2) The proposed structure of 3D-CNN was explained well. But the problem is that it is difficult to understand relationship between CCN and LSTM. I think authors would be better to describe this in detail.

3) In p. 13, when comparing to TSN [17], there was no gain or benefit. It would be better to give what is the advantage unlike TSN [17].

4) I think authors would be better to add some recent works as:

- deepGesture: Deep Learning-based Gesture Recognition Scheme using Motion Sensors , Displays (Elsevier), DOI: 10.1016/j.displa.2018.08.001, Vol. 55, pp. 38-45, Dec. 2018.

- Fight Detection in Hockey Videos using Deep Network, Journal of Multimedia Information System (KMMS), VOL. 4, NO. 4, pp. 225-232, December 2017.

Author Response

Point-1

1) In p.4, F should be F_i in Figure 1. I think this scheme accumulated motion data as frame goes by. But why authors used this kind of information? We need to explain in more detail.

Action Taken

Figure has been updated and proper explanation has been added on page-4 in bold blue colour in revised manuscript as follows:

Our propose model is very simple to implement and can be trained by increasing the training video length iteratively. Mainly, it is very helpful to solve the problem of various lengths videos to get the same effect of the map representation from videos and also integrate the temporal information into a map without losing the discriminative information of videos. Another advantage of this method is that we can extract a constant number video frames per second, which improves the generalization performance of the network.

Point-2

The proposed structure of 3D-CNN was explained well. But the problem is that it is difficult to understand relationship between CCN and LSTM. I think authors would be better to describe this in detail.

Action Taken

The relationship and effect of combination of both CNN-LSTM has been described in revised manuscript on page 3-4 in bold Blue color text as follows:

The Combination of CNN-RNN provides effective representation for long-term motion and model the sequential data. Each of which has the time relationship with adjacent points. LSTM which is the most widely used Recurrent Neural Network (RNN uses the extracted C3D features as input and model more robust longer-range features. C3D network is able to encode local temporal features within each video unit, it cannot model across the multiple units of a video sequence. We thus introduce LSTM to capture global sequence dependencies of the input video and cue on motion information.

Point-3

In p. 13, when comparing to TSN [17], there was no gain or benefit. It would be better to give what is the advantage unlike TSN [17].

Action Taken

Text passage has been included on page 13-14 in bold blue color as follows:

We can explain the decrease in prediction rate by fact that this dataset contains action classes with clutter background and illumination changes and TSN is pre-trained on the large-scale ImageNet dataset which provides large scale size and diversity. Our approach is based on C3D which is pre-trained on UCF101 dataset. However, our introduced method outperforms the 3D conv – iDT by 0.9% and TSN method by 0.7% on the HDMB51 dataset and show the higher recognition rate on small-scale dataset. The possible reason for this higher recognition accuracy is that our model is based on hybrid deep learning model and introduction of LSTM temporally works well by capturing the long-term dependencies and boost the recognition accuracy for complex actions categories in HDMB51 dataset.

Point-4

I think authors would be better to add some recent works as:-

deepGesture: Deep Learning-based Gesture Recognition Scheme using Motion Sensors , Displays (Elsevier), DOI: 10.1016/j.displa.2018.08.001, Vol. 55, pp. 38-45, Dec. 2018.

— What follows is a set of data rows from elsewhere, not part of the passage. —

Estimates for ideal, clean interfaces

Q: What does ML-estimated r2SCAN+rVV10 give for Ag2SiO3 (010) grown on BP (110)?
A: The ideal work of separation is 1.75 J m⁻².

Q: What does ML-estimated r2SCAN+rVV10 give for Pm-3m Ti3AlC(100) on P42/mnm RuO2(100)?
A: The ideal work of separation is 5.39 J m⁻².

Q: What does ML-estimated r2SCAN+rVV10 give for Ir (100) grown on NdPdBi (110) (remark: this method failed a lab check: work of separation)?
A: The ideal work of separation is 3.48 J m⁻².

Q: What does ML-estimated r2SCAN+rVV10 give for hexagonal NbN (10-12) grown on Ag3Sn (001)?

This above recent work has been added with reference no (49)

Reviewer 2 Report

The authors have satisfactorily responded to all my questions and made the necessary changes to the manuscript. I recommend the manuscript for publication.

Author Response

Dear Sir/Madam,

I hope you are keeping good health. I am extremely thankful for your recommendation for possible acceptance. There is no any suggestions for minor/major revision from your side.

Thanks and Regards,

Sheeraz Arif

Reviewer 3 Report

This is an interesting and important topic. The overall presentation of the manuscript looks good to me. I recommend acceptance.

Author Response

Dear Sir/Madam,

I hope you are keeping good health. I am extremely thankful for your recommendation for possible acceptance. There is no any suggestions for minor/major revision from your side.

Thanks and Regards,

Sheeraz Arif

This manuscript is a resubmission of an earlier submission. The following is a list of the peer review reports and author responses from that submission.

Round 1

Reviewer 1 Report

Authors propose a method for action recognition on video sequences, based on a CNN-based feature extraction scheme, and a LSTM module for encoding the temporal evolution of visual information.

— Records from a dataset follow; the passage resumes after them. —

Rough figures, taken from calculations and perturbed at random

formula	symmetry	case	theory	remark	result
Hf0.5Zr0.5O2 in hafnia's polar orthorhombic form, with Hf and Zr in alternate (001) planes	-	substitutional Al on the Hf sublattice paired with a N_O substitution	approximate HSE06	the host may rearrange around Al_Hf–N_O(+6); Al_Hf–N_O(+6) may not be converged; Al_Hf–N_O(+4) has rearranged away from the named sites	+6/+4 transition level relative to the CBM (downward) 4.11 eV
2H-AlN	-	Hf on Al's site next to Y on Al's site	approximate HSE06	-	E_B (neutral) 0.05 eV
β-Ga2O3	-	N_O-V_Ga complex	approximate HSE06	N_O–v_Ga can rearrange into a lower defect; v_Ga can rearrange into a lower defect	binding energy (positive if they attract) (between neutral defects) 3.1 eV
GaN	P63mc	+4 state of Sn_i, wurtzite	approximate r2SCAN	In r2SCAN a form with the displaced host atom further from the guest, or the host further rearranged, lies up to 0.5 eV below the lowest compact form	migration enthalpy (within the (0 0 1) plane) 1.95 eV
bixbyite In2O3	-	Mg on In's site next to N on O's site	approximate HSE06	-	ε(+1/-1) − E_V 2.29 eV
diamond cubic Si	-	Ga_Si-Cu_i complex	approximate HSE06	-	binding energy of the complex formed via Ga_Si(-1) + Cu_i(+1) → Ga_Si–Cu_i(0) 0.65 eV
alpha-Al2O3	-	Si on Al's site next to interstitial O	approximate HSE06	-	binding energy in the neutral charge state 3.6 eV
HfO2	-	Ca_int(+2), polar orthorhombic	approximate HSE06	r2SCAN's barrier changed by +0.47 eV from the smaller supercell to the larger, so it may not be converged in the cell's size	energy barrier for diffusion (excluding formation) (along [0 0 1]) 2.28 eV
4H-SiC	-	Si-on-C substitution with B occupying one C site as its nearest neighbour	approximate HSE06	-	ε(0/-1) referenced to the valence band edge 1.21 eV
α-quartz GeO2	P3121	Mg in place of one Ge atom	approximate HSE06	-	-1/-2 ionization level above the VBM 2.9 eV
B1 MgO	-	Li in place of one Mg atom beside Al in place of one Mg atom	approximate HSE06	-	binding energy (positive if they attract) (Fermi level at mid-gap) 0.5 eV
h-BN	P63/mmc	C replacing a N atom next to a Si atom occupying a B site	approximate HSE06	-	defect-pair binding energy for C_N(-1) + Si_B(+1) → C_N–Si_B(0) 1.02 eV
fcc Ir	-	vacancy-mediated Au_Ir (V_Ir partner)	approximate r2SCAN	-	migration enthalpy (in all three dimensions) 2.79 eV
crystalline InGaZnO4, with Ga and Zn ordered in rows	-	Ga_Zn-V_In complex	approximate HSE06	Ga_Zn–v_In can rearrange into a lower defect	-1/-2 ionization level above the VBM 1.72 eV
cubic GaSb	-	complex of gallium replacing an antimony atom and silicon on the antimony site	approximate HSE06	Ga_Sb(0) may not be converged	E_B (neutral) 0.31 eV
2H-MoS2	-	Mo vacancy and W at a site normally held by Mo side by side	approximate HSE06	-	E_C − ε(-1/-2) 0.52 eV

Although the abstract is almost descent, there are numerous grammatical mistakes throughout the whole manuscript, which make really difficult to follow the rationale. For example, there are at least 7 grammatical mistakes of grammar number and articles only in the first page of the manuscript. There are also significant mistakes that affect the meaning, such as the last word of page 3 which probably should be “spatial” instead of “temporal”.

Apart from the linguistic aspects, the paper lacks a comprehensive description of the proposed technique. Important aspects such what exactly are the motion maps (are the output feature maps or something else?) and the details of how they are formed are only vaguely described, and the reader is not sure at any point on what exactly authors are suggesting. For example, what is the symbol in eq.1? What is the topology and the architectural details of the utilized CNN (number of kernels, layers, connectivity etc.)? why in page 3 there are both maps of size 4x4 and 7x7 mentioned? Why the output maps have a temporal dimension of 2? Most importantly, what exactly are the spatial and temporal streams mentioned in page 5? Given the level of clarity in the method’s description, it is almost impossible to gain even a general idea of how the video signal is handled.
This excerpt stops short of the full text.